Because of these observations, Save the Males is almost a very good book. Parker has raised some interesting ideas here and collected evidence from a wide variety of sources. But Parker doesn't quite succeed. She's done too much Googling, and not enough original reporting. And she delivers her observations in an snarky tone that is sometimes entertaining but more often sour.

But Save the Males has virtues. Parker busts commonly accepted myths about fathers, and tells us what's really going on. Here's one example: Deadbeat dads refuse to pay their child support to spite their exes or because they've abandoned their kids. That, says Parker, is not the common scenario. She quotes statistics showing that in 2005, 70 percent of child support debt was owed by men earning $10,000 a year or less. In other words, men who don't earn enough to live on themselves. These are not angry, outlaw husbands and fathers. They simply can't pay.

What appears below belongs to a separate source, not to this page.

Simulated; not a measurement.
{"reaction": "B(nPr)Cl2 → BHCl2 + propene", "what": "β-Hydride elimination from nPr in dichloro(propyl)borane, in the gas", "ligands": {"nPr": "propyl"}, "about": "Each species is calculated as one uncharged molecule in vacuum, in its lowest form found, whatever its form in a real solid, liquid or vapour. Molecules are chosen to fill series, and some have never been made.", "series": ["β-Hydride elimination from nPr in M(nPr)Cl2, in the gas", "β-Hydride elimination from X in BCl2X, in the gas", "β-Hydride elimination from nPr in B(nPr)Z2, in the gas"], "method": {"program": "The DFT code, in Gaussian basis sets, with all electrons and scalar relativity (X2C).", "structures": "Shapes, conformers and spins were searched with the learned potential OrbMol-v2. The lowest few of each spin were then relaxed in PBE0-D3(BJ), which also gave the harmonic vibrations. That used x2c-TZVPPall on C and H, and the energies' basis on other atoms.", "energies": "Single points on those structures, each with a search for lower electronic states, in x2c-TZVPPall (quadruple zeta from K on) with added diffuse functions, and with no counterpoise correction. Open shells are unrestricted, and so is a singlet where that lowers it. Each species has the spin that is lowest in ωB97M-V, which is the main method. ωB97M(2) is a double hybrid.", "CCSD(T)": "On restricted Hartree–Fock orbitals, in x2c-TZVPPall, plus MP2's change on going to x2c-QZVPPall with added diffuse functions. Hf to Hg instead have cc-pwCVTZ-PP and cc-pwCVQZ-PP, with core potentials. The valence is correlated, with any shells just under it, and the rest is frozen. It isn't extrapolated to a complete basis.", "thermal_terms": "An ideal gas at 1 bar, of rigid rotors with PBE0-D3(BJ)'s unscaled harmonic vibrations. The entropy of modes under about 100 cm⁻¹ is damped by Grimme's formula. Only one conformer counts, so entropies and free energies of floppy molecules are rough. All the methods share these terms, and the spin–orbit shift.", "charges_and_bond_orders": "Intrinsic charges and spin populations come from the DFT code's own form of intrinsic atomic orbitals, and bond orders are Wiberg–Mayer indices in similar orbitals.", "spin_orbit_coupling": "Only degenerate radicals' first-order lowering is counted, from their PBE0 orbitals, or for a free atom from the DFT code's built-in PBE atom."}, "check_against_measurements": "This kind of step is unchecked, as the check had no such case. On 16 measured enthalpies of reductive elimination (of H2, CH4, SiH4 or a halogen, mostly from groups 13 and 14), ωB97M-V is off by a mean of 11 kJ/mol (3.7%), and passes the marks that were set beforehand.", "check_of_the_search": "Of 139 random reactions that were searched again, with 2.5 times the effort and other random starts, 0 of 263 species and 2 of 32 saddles came out over 4 kJ/mol lower. The largest fall in a barrier was 41 kJ/mol (13%). The reaction enthalpies moved by a mean of 0.1 kJ/mol (0.04%). That leaves out 1 whose repeat hadn't ended.", "products_less_reactants": {"enthalpy_at_298_K_kJ_per_mol": {"ωB97M-V": 134.7, "PBE0-D3(BJ)": 145.9, "r²SCAN-D4": 137.7, "ωB97M(2)": 135.1, "CCSD(T)": 129.3}, "agreement": "The 5 values agree on its sign. They span 17 kJ/mol, or 12% of ωB97M-V's.", "its_parts_kJ_per_mol": {"ωB97M-V electronic energy": 147.9, "spin–orbit shift": 0.0, "PBE0-D3(BJ) zero-point energy": -15.1, "heating to 298 K": 1.9}, "PBE0-D3(BJ)_entropy_at_298_K_J_per_mol_K": 164, "ωB97M-V_Gibbs_energy_at_1_bar_kJ_per_mol": {"298 K": 86, "500 K": 51, "700 K": 17}, "D3(BJ)_dispersion's_part_of_PBE0's_value_kJ_per_mol": 10.1}, "barrier": {"path": "One step, in the reactant's spin, in which a hydrogen moves from the ligand's β carbon to the centre, through a four-membered ring. No other mechanism was searched, and one may be faster.", "search": "It's the lowest found in 16 tries with the learned potential OrbMol-v2, refined in PBE0-D3(BJ). Only the potential's own saddle, which lies close by, was followed downhill to both sides.", "check_against_measurements": "A check on 9 measured activation energies (of β-hydride elimination from alkyls of B, Al and Ga, and of the decay of SiH4, Si2H6 and GeH4) missed its marks, as only 5 gave a saddle in PBE0. With ωB97M-V added for such saddles, 9 of the same cases give one, and ωB97M-V is off by a mean of 10 kJ/mol (6.3%), and most on Si2H6, whose saddle lies under its products. Its changes between like molecules are 83% off, and too few are clear for a verdict.", "from_the_separate_reactants_to_the_saddle_without_tunnelling": {"enthalpy_at_298_K_kJ_per_mol": {"ωB97M-V": 155.6, "PBE0-D3(BJ)": 151.5, "r²SCAN-D4": 150.7, "ωB97M(2)": 160.8, "CCSD(T)": 162.3}, "agreement": "The 5 values agree on its sign. They span 12 kJ/mol, or 7% of ωB97M-V's.", "its_parts_kJ_per_mol": {"ωB97M-V electronic energy": 164.0, "spin–orbit shift": 0.0, "PBE0-D3(BJ) zero-point energy": -6.5, "heating to 298 K": -1.9}, "PBE0-D3(BJ)_entropy_at_298_K_J_per_mol_K": -11, "ωB97M-V_Gibbs_energy_at_1_bar_kJ_per_mol": {"298 K": 159, "500 K": 160, "700 K": 161}, "D3(BJ)_dispersion's_part_of_PBE0's_value_kJ_per_mol": -3.2}, "saddle_in_PBE0-D3(BJ)": {"imaginary_wavenumber_cm⁻¹": 330, "breaking": [{"bond": "C–H", "length_Å": 1.833, "order": 0.12}, {"bond": "B–C", "length_Å": 1.772, "order": 0.6}], "forming": [{"bond": "B–H", "length_Å": 1.224, "order": 0.77}], "moving_hydrogen's_intrinsic_charge_e": 0.09, "centre's_intrinsic_charge_e": -0.03, "atoms_Å": "B 0.000 0.000 0.000; C 2.361 0.763 1.424; C 1.863 -0.192 0.400; C 1.032 -1.261 0.695; H 3.293 0.354 1.827; H 2.573 1.744 1.003; H 1.650 0.863 2.243; H 2.350 -0.178 -0.570; H 0.653 0.989 -0.308; H 0.984 -2.106 0.023; H 0.724 -1.421 1.719; Cl -0.694 -0.662 -1.549; Cl -1.162 0.528 1.304"}}, "rates": {"method": "Transition-state theory for this one path, with no tunnelling or recrossing. It's capped where the step or its reverse would outrun the collisions of hard spheres 5 Å across. It's the forward rate alone, in the high-pressure limit, so a small molecule at a reactor's pressure can be far slower, and a surface far faster. The rates aren't checked against measurements, and an error of 10 kJ/mol changes one 8-fold at 300 °C. The methods share their entropies, whose error can be tenfold too, and isn't in the spread.", "200 °C": {"log10_of_the_rate_per_s": {"ωB97M-V": -4.7, "PBE0-D3(BJ)": -4.2, "r²SCAN-D4": -4.1, "ωB97M(2)": -5.3, "CCSD(T)": -5.4}, "spread_across_methods_in_powers_of_ten": 1.3, "in_ωB97M-V": {"set_by": "the saddle", "ΔH_kJ_per_mol": 155, "log10_of_the_prefactor_of_exp(−ΔH/RT)_per_s": 12.4}}, "300 °C": {"log10_of_the_rate_per_s": {"ωB97M-V": -1.6, "PBE0-D3(BJ)": -1.2, "r²SCAN-D4": -1.1, "ωB97M(2)": -2.0, "CCSD(T)": -2.2}, "spread_across_methods_in_powers_of_ten": 1.1, "in_ωB97M-V": {"set_by": "the saddle", "ΔH_kJ_per_mol": 155, "log10_of_the_prefactor_of_exp(−ΔH/RT)_per_s": 12.5}}, "400 °C": {"log10_of_the_rate_per_s": {"ωB97M-V": 0.6, "PBE0-D3(BJ)": 1.0, "r²SCAN-D4": 1.0, "ωB97M(2)": 0.2, "CCSD(T)": 0.1}, "spread_across_methods_in_powers_of_ten": 0.9, "in_ωB97M-V": {"set_by": "the saddle", "ΔH_kJ_per_mol": 154, "log10_of_the_prefactor_of_exp(−ΔH/RT)_per_s": 12.6}}}, "species": [{"species": "B(nPr)Cl2", "name": "dichloro(propyl)borane", "formula": "C3H7BCl2", "spin": "singlet", "starts_relaxed": {"by the learned potential": 32, "by DFT, until clearly higher": 3}, "in_PBE0-D3(BJ)": {"bonds_to_the_centre": [{"ligand": "nPr", "count": 1, "distances_Å": {"B–C": 1.555}, "bond_order": 1.02, "relaxed_force_constant_N_per_m": 385, "ligand's_intrinsic_charge_e": -0.09}, {"ligand": "Cl", "count": 2, "distances_Å": {"B–Cl": 1.754}, "bond_order": 1.21, "relaxed_force_constant_N_per_m": 336, "ligand's_intrinsic_charge_e": -0.08}], "angles_degrees": {"C–B–Cl": [120, 123], "Cl–B–Cl": [117]}, "centre's_charge_e": {"intrinsic": 0.24, "Bader": 2.02}, "dipole_moment_D": 1.55, "highest_filled_level_eV": -8.83, "orbital_gap_eV": 7.6, "zero_point_energy_kJ_per_mol": 263.5, "entropy_at_298_K_J_per_mol_K": 369, "strongest_harmonic_infrared_bands_[cm⁻¹,km/mol]": [[900, 93], [937, 190], [1081, 108], [1292, 50], [3118, 74]], "atoms_Å": "B 0.000 0.000 0.000; C -0.562 -2.705 2.849; C 0.100 -2.065 1.641; C -0.575 -0.765 1.226; H -1.611 -2.935 2.646; H -0.534 -2.036 3.713; H -0.066 -3.635 3.131; H 1.155 -1.875 1.855; H 0.091 -2.764 0.800; H -0.586 -0.055 2.064; H -1.641 -0.935 1.021; Cl -0.743 1.500 -0.522; Cl 1.383 -0.573 -0.906"}}, {"species": "BHCl2", "name": "dichloroborane", "formula": "HBCl2", "spin": "singlet", "starts_relaxed": {"by the learned potential": 16, "by DFT, until clearly higher": 3}, "in_PBE0-D3(BJ)": {"bonds_to_the_centre": [{"ligand": "H", "count": 1, "distances_Å": {"B–H": 1.186}, "bond_order": 0.95, "relaxed_force_constant_N_per_m": 395, "ligand's_intrinsic_charge_e": 0.03}, {"ligand": "Cl", "count": 2, "distances_Å": {"B–Cl": 1.734}, "bond_order": 1.27, "relaxed_force_constant_N_per_m": 369, "ligand's_intrinsic_charge_e": -0.05}], "angles_degrees": {"Cl–B–Cl": [121], "Cl–B–H": [120]}, "centre's_charge_e": {"intrinsic": 0.07, "Bader": 2.01}, "dipole_moment_D": 0.47, "highest_filled_level_eV": -9.27, "orbital_gap_eV": 7.47, "zero_point_energy_kJ_per_mol": 39.0, "entropy_at_298_K_J_per_mol_K": 268, "strongest_harmonic_infrared_bands_[cm⁻¹,km/mol]": [[745, 27], [783, 9], [911, 177], [1095, 256], [2697, 69]], "atoms_Å": "B 0.000 0.000 0.000; H -0.209 -0.085 -1.164; Cl 1.224 1.085 0.574; Cl -0.923 -0.961 1.110"}}, {"species": "propene", "name": "propene", "formula": "C3H6", "smiles": "C=CC", "spin": "singlet"}], "run_times": ["search over shapes, conformers and spins, with the learned potential OrbMol-v2, 3 runs (4 to 13 atoms): 18 to 62 s each on 4 vCPUs (AMD EPYC).", "PBE0-D3(BJ) relaxations and vibrations, in the DFT code, 3 runs (4 to 13 atoms): 12 to 180 s each on 4 vCPUs (AMD EPYC).", "single points in four functionals, with PBE0's charges and bond orders, in the DFT code, 4 runs (4 to 13 atoms): 21 to 68 s each on 4 vCPUs (AMD EPYC).", "CCSD(T) in a triple-zeta basis, and MP2 in a quadruple-zeta one, in the DFT code, 2 runs (13 atoms): 50 to 55 s each on 16 vCPUs (AMD EPYC).", "CCSD(T) in a triple-zeta basis, and MP2 in a quadruple-zeta one, in the DFT code (4 atoms): 15 s on 4 vCPUs (AMD EPYC).", "CCSD(T) in a triple-zeta basis, and MP2 in a quadruple-zeta one, in the DFT code (9 atoms): 7 s on 8 vCPUs (AMD EPYC).", "search for the saddle point, with the learned potential OrbMol-v2 (13 atoms): 132 s on 4 vCPUs (AMD EPYC).", "PBE0-D3(BJ) saddle search and vibrations, in the DFT code (13 atoms): 77 s on 4 vCPUs (AMD EPYC)."]}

And she has a sharp eye for trends. Family courts, she says, are increasingly adding "virtual visits" to custody arrangements, counting emailing with Dad as part of the visitation time. She jumps into the charged debate about single motherhood, making her point by citing an extreme view. She quotes Peggy Drexler of Cornell University, who argues not only that fathers are not necessary in raising kids, but that they get in the way. "Single mothers get to do it their way, no ifs, ands, or buts," Drexler has written. No father means no marital discord over the kids. Parker amusingly disagrees.

Midway through the book, however, Parker seems to lose her way. She veers into a chapter decrying the Vagina Monologues and feminist seminars that teach women how to pleasure themselves. (The chapter carries a printed warning underneath the title: "Reader discretion is advised.")

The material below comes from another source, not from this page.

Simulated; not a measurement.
{"formula": "Co2CrGe", "space_group": "P4/mmm", "property": "band gap", "method": {"name": "HSE06, without phonons or spin–orbit coupling", "program": "dft", "known_error": "In our tests HSE06 closed several narrow gaps, of up to 0.3 eV, and an optical one of 0.75 eV. A zero can also be false where the real crystal has a lower symmetry."}, "notes": ["The remaining notes are on the crystal's structure and ground state.", "r²SCAN puts the magnetic metals Cr, Fe and Co too low in energy beside many of their compounds, so one that has been made can seem unstable, most of all where that element is among its competing phases.", "r²SCAN can give a metal moments that are too large, or that the real one lacks, and can choose the wrong order."], "values": {"band_gap_eV": 0.0}, "structure": {"cell": {"a": 3.954, "c": 2.958}, "sites": [["Co", "2e", 0, 0.5, 0.5], ["Cr", "1a", 0, 0, 0], ["Ge", "1c", 0.5, 0.5, 0]], "relaxed_in": "r²SCAN", "starting_structure": "a calculated one from the Open Quantum Materials Database"}, "ground_state": {"method": "r²SCAN", "program": "dft", "energy_above_hull_meV_per_atom": 86, "band_gap_eV": 0.0, "magnetic_order": "ferromagnetic"}, "notes_on_the_results": {"notes": ["Neither spin has a gap at the Fermi level in HSE06.", "The remaining notes are on the crystal's structure and ground state.", "The crystal lies 86 meV per atom above another structure of this formula, one from the Materials Project in space group Fm-3m."]}, "run_times": {"this_property": ["HSE06 single point with band energies (4 atoms, 441 k-points, bands at 11 k-points, spin-polarised): 22 s on 16 vCPUs (AMD EPYC).", "HSE06 single point (4 atoms, 441 k-points, spin-polarised): 31 s on 16 vCPUs (AMD EPYC).", "Together these used 14 vCPU-minutes."]}}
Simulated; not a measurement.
{"formula": "CaTiBi3", "space_group": "Pbcm", "property": "magnetic ground state among collinear orders", "method": {"name": "r²SCAN+rVV10", "program": "dft", "known_error": "On metals with no moment on V to Ni or in an f shell in our tests, it told rightly whether a magnet has a net moment or is an antiferromagnet in 4 of 7, gave moments to 7 of 18 that have no magnetic order, and made weak magnets' moments several times too large. Its competing phases and elements may have used any of our builds. Put on one zero, their energies agreed within 0.13 meV per atom in nine of ten, but about one magnetic run in fifty ended in another state."}, "notes": ["The moments are spins alone, and a site's is that within a sphere whose radius is about 0.4 of its atom's shortest bond.", "The values with spin–orbit coupling rest on a further run, with no atom moved and the spins started along c. All the others leave it out."], "caution": "Some of these results are doubtful; see the notes after them.", "structure": {"cell": {"a": 13.657, "b": 6.459, "c": 6.369}, "sites": [["Ca", "4d", 0.1883, 0.0173, 0.25], ["Ti", "4c", 0.5936, 0.25, 0], ["Bi", "4c", 0.9944, 0.25, 0], ["Bi", "4d", 0.2747, 0.5099, 0.25], ["Bi", "4d", 0.4297, 0.1145, 0.25]], "relaxed_in": "r²SCAN+rVV10", "starting_structure": "a calculated one from the Alexandria database"}, "values": {"magnetic_order": "antiferromagnetic", "kind_of_order_is_decided_in_this_method": true, "net_moment_μB_per_formula_unit": 0.0, "site_moments_μB": {"Ti": [0.42, -0.42]}, "with_spin_orbit": {"sizes_of_spin_moments_μB": {"Ti": 0.42}}, "without_it_on_the_same_k_points": {"sizes_of_spin_moments_μB": {"Ti": 0.45}}, "list_of_orders": [{"order": "the ground state's order (spins opposed in all of the Ti–Ti pairs at 4.09 Å and all at 11.58 Å)", "energy_meV_per_magnetic_atom": -5.6}, {"order": "spins opposed in all of the Ti–Ti pairs at 4.09 Å and none at 11.58 Å", "energy_meV_per_magnetic_atom": -5.2}, {"order": "no moments", "energy_meV_per_magnetic_atom": 0}]}, "ground_state": {"method": "r²SCAN+rVV10", "program": "dft", "energy_above_hull_meV_per_atom": 40}, "notes_on_the_results": {"notes": ["By their coarse meshes of k-points, the list's energies can be several meV off.", "Spins are parallel out to 3.18 Å, and opposed in all of the Ti–Ti pairs at 4.12 Å and in all at 5.21 Å. The spins form alternating (010) layers, 3.2 Å apart. Only some starts reach its moments, and DFT often gives such a metal moments that the real one lacks, so this one's may not be real.", "This is the lowest state found from 18 collinear starts. The list's distances and energies, per Ti, are from rougher runs with fewer k-points, on the structure relaxed from parallel spins. With the two compared states relaxed and with the full k-points, this state lies 7.9 meV per Ti below the state without moments.", "Spin–orbit coupling takes the ground state's density of states at the Fermi level from 0.46 to 0.58 per eV per atom."]}}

She then zig-zags to an attack on "celebrity sluts" and the "porning of America." Next comes an extended commentary on the military and on Private Jessica Lynch, the unfortunate young West Virginia woman who was manipulated and made into a hero by the Bush administration.

All of this is interesting, fun, maybe true. But what does it have to do with saving males?

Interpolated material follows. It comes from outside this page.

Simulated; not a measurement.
{"formula": "CuInTiTe3", "space_group": "P2_1/m", "property": "Bader charges", "method": {"name": "r²SCAN+rVV10, with Bader's analysis of the density", "program": "our DFT code", "known_error": "In our tests on over 100 crystals, our DFT code's and VASP's mean charges of an element differed by 0.01 e in the median, and by about 0.3 e at most, in perchlorates, where our DFT code's match a calculation with all the electrons."}, "notes": ["Sites are numbered by element in the order of the structure's list, and are given only where an element's atoms differ by 0.05 e or more.", "A Bader charge is not an oxidation state: in a salt it's usually smaller, and in an alloy it also counts how the atoms share the space.", "Our own script averages the atoms' charges, and gives any maximum of the density on a bond between two like atoms of a non-metal or metalloid to those atoms.", "Electrons between the atoms, as in an electride, count as an atom's unless the density has a maximum there.", "The values leave out spin–orbit coupling.", "The remaining notes are on the crystal's structure and ground state.", "r²SCAN+rVV10 puts Cu's and Ag's filled d levels too high, so such a compound's gap is typically 0.6 to 1.1 eV too narrow, and can close."], "structure": {"cell": {"a": 8.587, "b": 3.961, "c": 9.825, "beta": 110.27}, "sites": [["Cu", "2e", 0.0784, 0.25, 0.0951], ["In", "2e", 0.2475, 0.25, 0.7603], ["Ti", "2e", 0.7061, 0.25, 0.6751], ["Te", "2e", 0.0842, 0.25, 0.3597], ["Te", "2e", 0.5433, 0.25, 0.3675], ["Te", "2e", 0.7521, 0.25, 0.9599]], "relaxed_in": "r²SCAN+rVV10", "starting_structure": "a calculated one from the Open Quantum Materials Database"}, "values": {"mean_charges_e": {"Cu": 0.14, "In": 0.6, "Ti": 1.48, "Te": -0.74}, "charges_of_unlike_sites_e": {"Te1": -0.78, "Te2": -0.83, "Te3": -0.62}, "mean_basin_volumes_Å3": {"Cu": 14.5, "In": 26.8, "Ti": 11.2, "Te": 34.8}}, "ground_state": {"method": "r²SCAN+rVV10", "program": "our DFT code", "energy_above_hull_meV_per_atom": 67, "magnetic_order": "none"}, "run_times": {"this_property": ["Our DFT code, r²SCAN+rVV10 single point with Bader charges (12 atoms, 280 k-points): 34 s on 16 vCPUs (Intel Xeon)."]}}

Parker's personal views also seem muddled. If it were not for feminism, she says, "I probably would be publishing this book under the name Kevin Parker." But in a typical unpleasantly jokey aside on the same page, she wraps up a century of feminism this way: In first-wave feminism, women got the vote; in the second wave they got "employed and divorced"; and the third "is busy making them porn stars. More or less." Another reader might take this to be a clever way of saying that feminism has been a mixed bag. I find it confusing.

And while Parker has some interesting things to say about parenthood, her own approach is strange. When she and a fellow Cub Scout leader wanted to talk to their cubs about Women's History Month, Parker summoned the troops this way: "Boys, get in here, sit down, and shut up. Now!!" (The emphasis and exclamation points are Parker's.)

I regret to say that I've used that tone with my kids, but I've always been sorry later. And I certainly wouldn't recommend it, as Parker does. "Lo and behold, they did get in there. And they did sit. And they did shut up," she reports.

In her conclusion, Parker loses the snarky attitude, and seems to finally tell us what she's been trying to say. "Overall, I was happy to highlight the flaws of radical feminism and its damage to both men and women," she says, "while recognizing that sensible feminism isn't so much about advancing women as it is about advancing humankind."

Even some moderate feminists might disagree with that. But props to Parker for entering the fray.